The toner-image-bearing tile was sintered and the toner image was fire fixed in the same manner as in Example 1. The result was that the sintered image on the tile was not poor.

Comparative Example 2

The procedure for formation of the transfer sheet No. 1 in Example 1 was repeated except that the thickness of the ethyl cellulose resin film layer of the transfer sheet No. 1 prepared in Example 1 was changed from 15 to 0.5 µm. Thus, a comparative transfer sheet No. 2 was obtained.
Using the same electrophotographic copying machine as employed in Example 1, a full-color toner image was formed on the above-mentioned comparative transfer sheet No. 2 under the same conditions as in Example 1.
While the toner images were continuously formed on ten of the comparative transfer sheets No. 2, there occurred no trouble concerning the transportation in the copying machine.
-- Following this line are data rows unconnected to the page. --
DFT results

LiAgF2 (space group P4/mmm) was studied in r2SCAN, where its energy of mixing from LiF and AgF in the Fm-3m structure equals 225.3 meV/atom.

bare Ge(100), with buckled dimers (p(2×2)) versus amorphous SiO2 with 4.1 OH per nm², initial uptake of SnCl4 with no inhibitor, precursor at 10 Pa / transition-state theory on rev-vdW-DF2//r²SCAN+rVV10 (no better than guessing on published processes) (remark: this method missed its lab check on sticking probabilities; first steps on ideal surfaces, not a film's selectivity; one patch of a glass that a learned potential made; the slab has a lower form; this approach missed its lab check on selectivity; uptake on SiO2 may be too low; uptake on bare Ge may be too high) / rate of uptake on bare germanium normalised to that on SiO2 (log10 of the ratio, 250 °C): 5.5 / rate of uptake on bare germanium normalised to that on SiO2 (log10 of the ratio, 400 °C): 5.2 / rate of uptake on bare germanium normalised to that on SiO2 (log10 of the ratio, 550 °C): 5.0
First-principles data

With MACE-MPA-0 (machine-learned potential), we obtain for SnAl$_{5}$La$_{3}$O$_{14}$ (space group P321) a cell volume per atom of 13.0 Å3/atom.

Calculations on Co$_{3}$FeN$_{4}$ (space group P-43m) with DFT-LDA yield a cell volume per atom of 9.0 Å3/atom.

Calculations on OsScGe (space group P-62m) with SevenNet-l3i5 (machine-learned potential) yield a cell volume per atom of 16.3 Å3/atom.

Calculations on NiCr$_{2}$B$_{2}$ (space group Immm) with DFT (PBEsol) yield a cell volume per atom of 8.6 Å3/atom.

Calculations on MoAsP (space group P1) with r2SCAN meta-GGA yield a cell volume per atom of 15.9 Å3/atom.

Calculations on TiHf$_{3}$C$_{3}$N (space group Amm2) with r2SCAN meta-GGA yield a cell volume per atom of 11.7 Å3/atom.

With DFT (PBEsol), we obtain for D019 PtCo$_{3}$ a cell volume per atom of 11.7 Å3/atom.

With optB86b-vdW, we obtain for θ-TaN (space group P-6m2) a cell volume per atom of 10.8 Å3/atom. Measurements on it find a volume of 10.78 Å³/atom (diffraction).

Calculations on Ti5In (space group Cmmm) with DFT (PBEsol) yield a cell volume per atom of 17.3 Å3/atom.

With PET-OMAD-S (machine-learned potential), we obtain for Sc$_{3}$CaLi$_{4}$ (space group Cmmm) a cell volume per atom of 22.3 Å3/atom.

With SOGGA, we obtain for CrRu5 (space group P1) a cell volume per atom of 12.9 Å3/atom.

Calculations on VTl$_{2}$F$_{6}$ (space group Fm-3m) with PET-OMat-S (machine-learned potential) yield a cell volume per atom of 18.8 Å3/atom.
Simulation summary

compound, symmetry, functional, density of states N(E) averaged over approximately E_F ± 0.4 eV [states/eV per atom]
tetragonal Pt2ScY, #123, DFT-LDA, 0.606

Calculated properties

Q: What does GGA-PBE give for NbTi3N4 (space group #123) (+2.4% uniaxial strain along [110], other dimensions held)?
A: The average nearest-neighbor distance is 2.117 Å, the minimum first-shell distance around N is 2.104 Å and the distance from nitrogen to the furthest atom in its first coordination sphere is 2.202 Å.

Task: estimate the GGA-PBEsol result for ordered InP0.25Sb0.75 (space group #156) (on the lattice of In4AsSb3).
Answer: average nearest-neighbor distance 2.736 Å and average nearest-neighbor distance at the 4-coordinate P site 2.672 Å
CdGaAlS4 in P222 by HSEsol => calculated minimum direct energy gap 3.12 eV, mass density 3.63 g/cm^3, decomposition energy ΔEd (compound minus competing phases) 33 meV per atom
CdCl2-type nickel dioxide by HSE06 => calculated minimum direct energy gap 2.91 eV
CaAlSiH in P3m1 by HSE06 => calculated minimum direct energy gap 1.69 eV
Li₂MnO₂F in C2/m by r²SCAN+U => calculated minimum direct energy gap 2.08 eV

However, the ethyl cellulose resin film layer of each transfer sheet became creased and cracked, so that the quality of toner images formed on the transfer sheets was poor.
Thereafter, the toner-image-bearing resin film member was prepared and attached to the commercially available tile (Trademark "RS252/1001" made by INAX Co., Ltd.) in the same manner as in Example 1. When the toner-image-bearing tile was sintered, the ethyl cellulose resin film layer of the toner-image-bearing resin film member was torn in the course of image transfer to the tile, and consequently, the toner image was not fire fixed to the tile.

Claims

A transfer sheet for ceramics comprising:

a support,

a water-soluble layer formed thereon, and

a resin film layer with a thickness of 1 µm or more formed on said water-soluble layer, said resin film layer bearing a toner image which is capable of producing a chromatic color after said toner image is sintered, said toner image being prepared by an electrophotographic process using a toner which comprises a coloring agent, a binder agent, and a fritted glaze.
The toner image bearing transfer sheet as claimed in Claim 1, wherein said resin film layer comprises an antistatic agent.
The toner image bearing transfer sheet as claimed in Claim 1 or 2, wherein said resin film layer comprises a pigment.
A method for fire fixing a toner image on a heat-resistant solid surface, said toner image being formed by an electrophotographic process using a toner comprising a coloring agent, a binder agent, and a fritted glaze, and said toner image being capable of producing a chromatic color after said toner image is sintered, said method comprising the steps of:

forming said toner image on a transfer sheet for ceramics which comprises a support, a water-soluble layer formed thereon, and a resin film layer with a thickness of 1 µm or more formed on said water-soluble layer, in such a manner that said resin film layer bears thereon said toner image,

separating said resin film layer together with said toner image from said support of said transfer sheet to form a toner-image-bearing resin film member,

superimposing said toner-image-bearing resin film member on said heat-resistant solid surface in such a manner that a non-toner-image-bearing side of said toner-image-bearing resin film member comes in contact with said heat-resistant solid surface, and

sintering said toner-image-bearing resin film member at a sintering temperature of said resin film layer or higher.
The fire fixing method as claimed in Claim 4, wherein said resin film layer of said transfer sheet comprises an antistatic agent.
The fire fixing method as claimed in Claim 4 or 5, wherein said resin film layer of said transfer sheet comprises a pigment.